====== Text segment

The Music Shop: Rachel Joyce’s Story of Harmonies and Second Chances

Rachel Joyce, the bestselling author of The Unlikely Pilgrimage of Harold Fry and The Love Song of Miss Queenie Hennessy, spins a new story of community, tenderness, and spirit in her fourth novel; The Music Shop.

With a cast of characters as recognisable as they are truthfully complicated, The Music Shop plays a tune of hope in the face of change, and of companionship in the face of isolation. Frank, the music shop owner, has a gift for selecting music that will soothe, encourage, comfort or cheer his clients when they need it the most; and when Ilse in her pea-green coat faints in front of his shop one day, their lives are drawn together.

As the idiosyncratic members of the community band together to protect their haven from encroaching property developers, Frank and Ilse find that they need to save themselves too, and face change and transformation on their own terms. Warmed with musical wisdom, and made brilliant by intricate human connection, The Music Shop is a tangible experience; making the everyday extraordinary. Or… simply demonstrating that it already is.

Rachel Joyce will be discussing her sparkling novel at this year’s festival. Treat yourself to something truly special that has the whole country singing along, while tickets are still available.

 

Thursday 9th November / Event 23
4.30 PM
£10
The Bull Hotel – Ballroom

Facebook Event Page and Online Ticket Portal

To book tickets, contact the Box Office over the phone or in person.
Box Office: Bridport Tourist Information Centre, The Town Hall, Bridport, DT6 3LF
Tel: 01308 424 901

Windblown – A Dark and Stormy Memoir by Tamsin Treverton Jones

Thirty years ago the British Isles were struck without warning by a storm the likes of which were last documented in 1703 by Daniel Defoe. Trees were rent from the earth, buildings crumbled, and eighteen lives were lost in this gale that took the country by surprise. It ravaged all in its path in a way not seen since war held the landscape – and, Thirty years on, Tamsin Treverton Jones invokes the memory of this monumental night in 1987.

After discovering an old photograph of a sculpture her father designed, made from the patchwork of fallen trees from Kew Gardens, Tamsin set about creating a lyrical memoir to the landscape created by destruction and the stories left windswept in its wake. Windblown weaves Tamsin’s own memories of fishermen, refugees, sculptors and lighthouse keepers with the past, present, and future of the storm and its legacy.

The land has forever changed, but could it be for the better? A beautiful and exhilarating example of Nature Writing, Tamsin’s Windblown is set to release this year, and you can find her at an enchanting illustrated talk in conversation with James Crowden.

To explore the soul of the land we live on and what it means to survive both in hardship and memory, book tickets while they are still available.

 

Friday 10th November / Event 27
2.30 PM
£10
The Town Hall

Facebook Event Page and Online Ticket Portal

To book tickets, contact the Box Office over the phone or in person.

============

# [Try it]
Use the festival page on The Music Shop and Windblown to answer these questions.
(a) What color is the coat Ilse wears when she faints in front of Frank's shop?
(b) In which room of The Bull Hotel does Event 23 take place?
(c) Who will be in conversation with Tamsin Treverton Jones at her illustrated talk?

====== Records provided

Mo 1.683 1.943 8.727
Mo 5.891 3.401 8.727
Mo -1.683 4.859 8.727
Mo 2.525 6.316 8.727
Mo 6.732 7.774 8.727
Mo -0.841 9.231 8.727
Mo 6.732 0.972 9.636
Mo -0.841 2.429 9.636
Mo 3.366 3.887 9.636
Mo 7.574 5.344 9.636
Mo 0 6.802 9.636
Mo 4.208 8.26 9.636
Mo -3.366 9.717 9.636
Mo 0 0 10.545
Mo 4.208 1.458 10.545
Mo 8.415 2.915 10.545
Mo 0.842 4.373 10.545
Mo 5.049 5.83 10.545
Mo -2.525 7.288 10.545
Mo 1.683 8.745 10.545
Mo 9.265 0.493 11.471
Mo 1.687 1.944 11.457
Mo 5.906 3.391 11.469
Mo -1.686 4.858 11.486
Mo 2.516 6.31 11.48
Mo 6.731 7.78 11.463
Mo -0.836 9.238 11.464
Mo -0.839 2.431 12.346
Mo -3.356 9.715 12.343
Mo 6.74 0.974 12.402
Mo 3.372 3.876 12.364
Mo 7.576 5.345 12.399
Mo -0.014 6.799 12.375
Mo 4.21 8.265 12.37
Mo 5.042 5.833 13.249
Mo 0.018 0.004 13.302
Mo 4.213 1.442 13.289
Mo 8.446 2.913 13.319
Mo 0.829 4.369 13.297
Mo -2.527 7.301 13.277
Mo 1.682 8.741 13.264
Mo 1.705 1.93 14.123
Mo 5.9 3.409 14.122
Mo 6.736 7.785 14.13
Mo -0.831 9.246 14.138
Mo 9.248 0.491 14.17
Mo -1.689 4.847 14.203
Mo 2.508 6.303 14.153
Mo -0.819 2.348 15.035
Mo 3.366 3.869 15.05
Mo 6.726 1.025 15.127
Mo 7.602 5.365 15.103
Mo -0.041 6.801 15.097
Mo 4.233 8.298 15.06
Mo -3.36 9.735 15.118
Mo 4.993 5.87 15.967
Mo -2.549 7.43 16.031
Mo 1.706 8.65 15.972
Mo 0.041 0.016 16.097
Mo 0.791 4.398 16.06
Mo 4.267 1.48 16.172
Mo 8.442 2.98 16.293
Si 1.671 2.168 16.607
Si 5.914 3.604 16.593
Si 9.102 0.428 16.697
Si 6.659 7.719 16.66
Si -0.69 9.275 16.659
Si -1.685 5.221 16.86
Si 2.987 4.986 17.336
Si 3.444 7.381 17.343
Si -1.043 2.927 17.392
Si 1.122 6.56 17.388
Si 2.359 0.224 17.517
H 10.514 0.217 17.545
H 4.742 2.672 17.515
H -1.663 8.189 17.51
H 1.046 3.569 17.64
H 6.141 9.052 17.55
Si 5.95 5.715 18.236
Si -3.567 6.708 18.197
Si 1.338 9.453 18.238
Si 5.445 0.863 18.368
Si 7.73 1.641 18.378
Si 7.766 4.235 18.356
H -1.527 5.228 18.397
H 3.211 4.383 18.698
H 3.851 7.856 18.714
H -0.783 2.565 18.823
H 0.545 6.702 18.773
H -3.465 9.956 18.936
H 5.295 5.997 19.559
H -3.178 7.183 19.569
H 1.634 8.82 19.565
H 4.861 0.866 19.751
H 8.322 1.591 19.761
H 8.26 4.122 19.775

============

# [Answer area]
(a) Ilse's coat is pea-green.
(b) Event 23 takes place in the Ballroom.
(c) James Crowden will be in conversation with her.